Some anecdotal support for this video. I've been reading some of the newspaper columns lately of Clem Bastow, a 34-year-old Melbourne journalist. When she turned 30 she wrote:
It’s finally here: I’m finally 30 and flirty and thriving...I don't feel any dread...I mean, who knows, I may wake up tomorrow sobbing and wondering where it all went wrong, but I’m going to go out on a limb and say I’m feeling pretty confident...I don’t have any crushing sense of existential dread about the big 3-0.
But her more recent columns show someone who is jaded and feeling the effects of hitting the wall. In one of her pieces, she confesses that she has given up on dating and has bought a single bed for herself:
When I was younger and punishing my body into an outward representation of "hotness" (read: thinness), I let my physicality do the flirting for me; now, older and having put down the fake tan can, it's harder to move in those flirty worlds. I blush, I get nervous, and I will walk away from boring small-talk rather than find a reason to justify turning a half-baked conversation into a six-month fling. You could argue that this is a good thing, but it does tend to make the spectre of "alone forever" linger.
Consequently, I find myself in a strange purgatory, where I'm pretty good at being single (and not just by circumstance; I actively enjoy it most of the time) but I would also love a partner. This is a strange position for many to grapple with; so, wait, are you lonely or not?
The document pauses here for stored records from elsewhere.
Relaxed structures from a DFT study of cyclo[C(C(C)(CH2))CHCHCCHCH] adsorbed on Ru(10-11)

They can include metastable forms and reference structures, such as a clean host or a free molecule. Learned potentials proposed many of the starting structures, and made any amorphous part.

A slab (C9H6Ru56), relaxed in rev-vdW-DF2 with the first 28 atoms held:
71
Lattice="9.7555 0 0 -4.8777 9.4871 0 0 0 22.5" pbc="T T F"
Ru 3.493 0 6
Ru 8.371 1.355 6
Ru 3.493 2.711 6
Ru -1.385 4.066 6
Ru 3.493 5.421 6
Ru -1.385 6.777 6
Ru 3.493 8.132 6
Ru 0.866 0 6.343
Ru 5.743 1.355 6.343
Ru 0.866 2.711 6.343
Ru 5.744 4.066 6.343
Ru 0.866 5.421 6.343
Ru 5.744 6.777 6.343
Ru 0.866 8.132 6.343
Ru 7.241 0 8.058
Ru 2.363 1.355 8.058
Ru 7.241 2.711 8.058
Ru 2.363 4.066 8.058
Ru -2.515 5.421 8.058
Ru 2.363 6.777 8.058
Ru -2.515 8.132 8.058
Ru 4.614 0 8.401
Ru -0.264 1.355 8.401
Ru 4.614 2.711 8.401
Ru -0.264 4.066 8.401
Ru 4.614 5.421 8.401
Ru -0.264 6.777 8.401
Ru 4.614 8.132 8.401
Ru 6.099 1.353 10.127
Ru 6.107 4.068 10.132
Ru 1.222 5.428 10.111
Ru 6.107 6.777 10.143
Ru 1.23 0.008 10.161
Ru 1.207 2.728 10.156
Ru 1.222 8.125 10.159
Ru 8.377 0.001 10.487
Ru 3.478 1.359 10.489
Ru 8.344 2.729 10.482
Ru 3.468 4.079 10.5
Ru -1.38 5.431 10.488
Ru 3.485 6.781 10.488
Ru -1.421 8.134 10.459
Ru 0.087 1.403 12.138
Ru 5.011 2.691 12.121
Ru 4.998 5.376 12.148
Ru 0.181 4.105 12.154
Ru 0.15 6.788 12.229
Ru 5.009 8.191 12.175
Ru 0.141 9.458 12.195
Ru 7.195 1.357 12.415
Ru 2.338 2.729 12.419
Ru 7.265 4.002 12.409
Ru 2.346 8.176 12.45
Ru 2.418 0.109 12.515
Ru -2.474 6.672 12.483
Ru 2.397 5.424 12.597
C -1.172 8.061 13.361
C 3.949 6.099 13.9
C 3.905 7.555 14.047
C 5.175 5.447 14.328
C 5.101 8.317 14.324
H 2.945 8.012 14.433
C -2.123 8.509 14.39
C 6.42 6.223 14.548
C -3.363 7.651 14.455
H 5.146 4.429 14.726
H -4.763 9.34 14.694
C 2.734 0.392 14.758
H 3.687 0.912 14.866
H -2.503 5.742 15.068
H 1.904 0.788 15.347

A slab (C9H6Ru56), relaxed in rev-vdW-DF2 with the first 28 atoms held:
71
Lattice="9.7555 0 0 -4.8777 9.4871 0 0 0 22.5" pbc="T T F"
Ru 3.493 0 6
Ru 8.371 1.355 6
Ru 3.493 2.711 6
Ru -1.385 4.066 6
Ru 3.493 5.421 6
Ru -1.385 6.777 6
Ru 3.493 8.132 6
Ru 0.866 0 6.343
Ru 5.743 1.355 6.343
Ru 0.866 2.711 6.343
Ru 5.744 4.066 6.343
Ru 0.866 5.421 6.343
Ru 5.744 6.777 6.343
Ru 0.866 8.132 6.343
Ru 7.241 0 8.058
Ru 2.363 1.355 8.058
Ru 7.241 2.711 8.058
Ru 2.363 4.066 8.058
Ru -2.515 5.421 8.058
Ru 2.363 6.777 8.058
Ru -2.515 8.132 8.058
Ru 4.614 0 8.401
Ru -0.264 1.355 8.401
Ru 4.614 2.711 8.401
Ru -0.264 4.066 8.401
Ru 4.614 5.421 8.401
Ru -0.264 6.777 8.401
Ru 4.614 8.132 8.401
Ru 6.09 1.367 10.149
Ru 1.212 2.716 10.111
Ru 6.094 4.055 10.131
Ru 1.215 5.427 10.145
Ru 6.111 6.772 10.109
Ru -3.641 9.482 10.123
Ru 1.222 8.15 10.15
Ru 8.364 0.012 10.471
Ru 3.486 1.384 10.503
Ru 8.349 2.7 10.5
Ru 3.48 4.059 10.501
Ru -1.413 5.416 10.485
Ru 3.468 6.789 10.489
Ru -1.395 8.122 10.459
Ru 0.098 4.132 12.126
Ru 5.008 5.423 12.137
Ru 0.141 6.806 12.137
Ru 0.184 9.475 12.123
Ru 0.175 1.348 12.158
Ru 5.002 8.102 12.183
Ru 4.96 2.656 12.325
Ru 7.186 4.052 12.421
Ru 2.336 5.482 12.409
Ru -2.55 6.748 12.401
Ru 2.343 2.83 12.515
Ru 2.394 8.128 12.524
Ru -2.439 9.385 12.47
Ru 7.303 1.374 12.581
C 3.93 9.384 13.378
C 3.719 2.068 13.962
C -0.5 1.001 14.246
C 3.369 0.657 14.275
C 0.937 1.33 14.368
C 1.982 0.291 14.504
C 8.112 1.874 14.552
C 1.419 2.707 14.569
C 2.821 3.041 14.581
H 4.143 0.017 14.72
H -1.436 2.897 14.889
H 0.699 3.474 14.875
H 3.152 4.024 14.925
H 7.315 1.397 15.14
H -3.145 8.879 15.072

A slab (C9H6Ru56), relaxed in rev-vdW-DF2 with the first 28 atoms held:
71
Lattice="9.7555 0 0 -4.8777 9.4871 0 0 0 22.5" pbc="T T F"
Ru 3.493 0 6
Ru 8.371 1.355 6
Ru 3.493 2.711 6
Ru -1.385 4.066 6
Ru 3.493 5.421 6
Ru -1.385 6.777 6
Ru 3.493 8.132 6
Ru 0.866 0 6.343
Ru 5.743 1.355 6.343
Ru 0.866 2.711 6.343
Ru 5.744 4.066 6.343
Ru 0.866 5.421 6.343
Ru 5.744 6.777 6.343
Ru 0.866 8.132 6.343
Ru 7.241 0 8.058
Ru 2.363 1.355 8.058
Ru 7.241 2.711 8.058
Ru 2.363 4.066 8.058
Ru -2.515 5.421 8.058
Ru 2.363 6.777 8.058
Ru -2.515 8.132 8.058
Ru 4.614 0 8.401
Ru -0.264 1.355 8.401
Ru 4.614 2.711 8.401
Ru -0.264 4.066 8.401
Ru 4.614 5.421 8.401
Ru -0.264 6.777 8.401
Ru 4.614 8.132 8.401
Ru 1.211 0.009 10.12
Ru 6.099 1.359 10.132
Ru 1.217 2.709 10.133
Ru 1.224 5.424 10.121
Ru 6.111 4.082 10.187
Ru 6.097 6.782 10.154
Ru 1.228 8.136 10.153
Ru 8.353 0.005 10.456
Ru 3.495 1.371 10.506
Ru 8.327 2.731 10.483
Ru 3.476 4.064 10.493
Ru -1.393 5.464 10.471
Ru 3.464 6.779 10.475
Ru -1.398 8.152 10.478
Ru 0.11 1.361 12.125
Ru 0.114 4.08 12.143
Ru 4.991 5.458 12.15
Ru 4.998 8.132 12.119
Ru 5.004 0.008 12.238
Ru 4.985 2.746 12.207
Ru 0.12 6.799 12.223
Ru 7.313 1.33 12.434
Ru 2.284 2.732 12.431
Ru 2.309 5.445 12.409
Ru 2.415 8.092 12.424
Ru 2.296 0.003 12.519
Ru -2.502 6.714 12.494
Ru 7.279 4.082 12.55
C -1.135 8.068 13.357
C 6.378 2.961 14.051
C 4.023 2.186 14.241
C 4.486 0.782 14.296
C 4.977 3.263 14.286
C -1.395 9.157 14.312
C 5.883 0.542 14.52
C 6.841 1.627 14.476
H 2.991 2.405 14.584
H 4.648 4.269 14.569
C -2.739 9.349 14.748
H 1.304 9.067 14.947
H 7.786 1.53 15.017
H -3.339 8.467 14.976
H 1.871 0.765 15.299

A slab (C9H6Ru56), relaxed in rev-vdW-DF2 with the first 28 atoms held:
71
Lattice="9.7555 0 0 -4.8777 9.4871 0 0 0 22.5" pbc="T T F"
Ru 3.493 0 6
Ru 8.371 1.355 6
Ru 3.493 2.711 6
Ru -1.385 4.066 6
Ru 3.493 5.421 6
Ru -1.385 6.777 6
Ru 3.493 8.132 6
Ru 0.866 0 6.343
Ru 5.743 1.355 6.343
Ru 0.866 2.711 6.343
Ru 5.744 4.066 6.343
Ru 0.866 5.421 6.343
Ru 5.744 6.777 6.343
Ru 0.866 8.132 6.343
Ru 7.241 0 8.058
Ru 2.363 1.355 8.058
Ru 7.241 2.711 8.058
Ru 2.363 4.066 8.058
Ru -2.515 5.421 8.058
Ru 2.363 6.777 8.058
Ru -2.515 8.132 8.058
Ru 4.614 0 8.401
Ru -0.264 1.355 8.401
Ru 4.614 2.711 8.401
Ru -0.264 4.066 8.401
Ru 4.614 5.421 8.401
Ru -0.264 6.777 8.401
Ru 4.614 8.132 8.401
Ru 1.212 0.003 10.112
Ru 6.101 1.363 10.146
Ru 1.2 2.716 10.126
Ru 1.217 5.43 10.147
Ru 6.103 6.779 10.143
Ru 1.225 8.134 10.147
Ru 6.108 4.074 10.191
Ru 3.499 1.36 10.483
Ru 8.326 2.732 10.485
Ru 3.489 4.068 10.494
Ru -1.394 5.454 10.479
Ru 3.47 6.778 10.468
Ru -1.382 8.132 10.474
Ru 3.466 9.481 10.462
Ru 0.126 1.356 12.124
Ru 0.102 4.064 12.142
Ru 5.001 5.454 12.146
Ru 5.015 8.139 12.112
Ru 4.991 0.012 12.191
Ru 4.956 2.725 12.179
Ru 0.157 6.776 12.238
Ru 2.279 2.722 12.379
Ru 2.368 5.377 12.415
Ru 2.448 8.111 12.407
Ru 2.303 0.04 12.457
Ru 7.328 1.287 12.519
Ru -2.511 6.747 12.507
Ru 7.238 4.093 12.559
C -1.31 8.208 13.368
C 6.603 2.835 14.098
C -0.109 8.346 14.188
C 5.377 0.203 14.341
C 4.558 1.399 14.325
C 5.151 2.71 14.301
C 0.608 7.095 14.397
C 6.827 0.406 14.556
H 3.499 1.302 14.588
C 7.401 1.727 14.596
H 4.59 3.55 14.721
H 0.004 6.269 14.784
H 1.6 7.136 14.864
H 8.413 1.877 14.978
H 2.542 9.067 14.964

A slab (C9H6Ru56), relaxed in rev-vdW-DF2 with the first 28 atoms held:
71
Lattice="9.7555 0 0 -4.8777 9.4871 0 0 0 22.5" pbc="T T F"
Ru 3.493 0 6
Ru 8.371 1.355 6
Ru 3.493 2.711 6
Ru -1.385 4.066 6
Ru 3.493 5.421 6
Ru -1.385 6.777 6
Ru 3.493 8.132 6
Ru 0.866 0 6.343
Ru 5.743 1.355 6.343
Ru 0.866 2.711 6.343
Ru 5.744 4.066 6.343
Ru 0.866 5.421 6.343
Ru 5.744 6.777 6.343
Ru 0.866 8.132 6.343
Ru 7.241 0 8.058
Ru 2.363 1.355 8.058
Ru 7.241 2.711 8.058
Ru 2.363 4.066 8.058
Ru -2.515 5.421 8.058
Ru 2.363 6.777 8.058
Ru -2.515 8.132 8.058
Ru 4.614 0 8.401
Ru -0.264 1.355 8.401
Ru 4.614 2.711 8.401
Ru -0.264 4.066 8.401
Ru 4.614 5.421 8.401
Ru -0.264 6.777 8.401
Ru 4.614 8.132 8.401
Ru 6.087 1.374 10.139
Ru 6.101 6.776 10.147
Ru 1.227 8.14 10.127
Ru -3.677 9.486 10.149
Ru 1.216 2.718 10.152
Ru 6.104 4.078 10.151
Ru 1.239 5.426 10.153
Ru 8.346 0.017 10.495
Ru 3.461 1.355 10.491
Ru 8.349 2.716 10.483
Ru 3.485 4.062 10.472
Ru -1.409 5.431 10.504
Ru 3.481 6.8 10.451
Ru -1.412 8.135 10.47
Ru 0.117 1.336 12.14
Ru 4.999 2.68 12.137
Ru 5.002 8.152 12.138
Ru 0.126 9.482 12.128
Ru 0.117 4.009 12.208
Ru 4.988 5.421 12.153
Ru 0.146 6.835 12.178
Ru 2.339 0.005 12.412
Ru 7.203 1.321 12.408
Ru 2.381 2.658 12.446
Ru 2.369 8.193 12.413
Ru 2.421 5.451 12.461
Ru -2.475 6.863 12.568
Ru 7.21 4.022 12.698
C 0.778 5.558 13.568
C 5.756 5.225 14.005
C 0.666 3.225 14.277
C 0.047 4.546 14.289
H 1.747 3.225 14.543
C -1.385 4.782 14.529
C -3.26 6.393 14.504
C 6.084 3.924 14.552
C -1.854 6.186 14.611
H 0.129 2.382 14.72
H 5.333 3.143 14.727
C 7.468 3.701 14.852
H 5.97 7.207 15.009
H -1.205 6.907 15.115
H 7.819 2.744 15.244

The honest answer is "sort of".
...there seems to be an awful lot of people out there who – like me – are trying to be super-stoked on their single status but still occasionally find themselves crying from loneliness in the darker hours.
She hasn't helped her own cause. In her earlier years she seems to have gone for men solely on the basis of physical attraction:
as I get older the idea of a lasting connection being built solely on initial physical attraction is almost laughable.
Talk about not being especially interested in casual (or committed) sex and people give you the sort of expressions that will tend to inspire you to do your best impression of Meg Ryan as Sally Albright in When Harry Met Sally
I'm not suggesting physical attraction is unimportant, but if you are seriously looking for a future spouse you'll be thinking of a lot of other things as well. And note too that Clem Bastow has now reached a point of jadedness where she has lost interest in sex - hardly a promising mindset to be in if you are trying to attract a husband (pity the man who gets Clem Bastow after she has slept with so many men that she has now lost interest in a physical relationship).
She is also a feminist woman who has fallen into the "white men are the enemy" mindset. That's not exactly helpful if most of your marital prospects are white men (does she expect white men to happily "sleep with the enemy"?). Here is what she wrote when a male libertarian politician suggested that people should not be forced to participate in homosexual marriages (as photogrphers, bakers etc.):
This ongoing war against "PC culture" is little more than the slow and steady death rattle of The Age Of Straight White Men. Every bleat about "censorship" or "reverse discrimination" is another piece of macho power structure crumbling to the ground, like flakes of rust falling from a dilapidated bridge. And just as you would treat any abandoned structure as a health hazard, we must exercise caution while existing within the dying days of white male entitlement, as it's very likely to cause injury to everyone but itself.
One of the reasons that alt-right women like Lauren Southern are so refreshing is that they don't engage in this kind of white male bashing. They are promoting instead the idea that men and women have a shared interest in defending their tradition.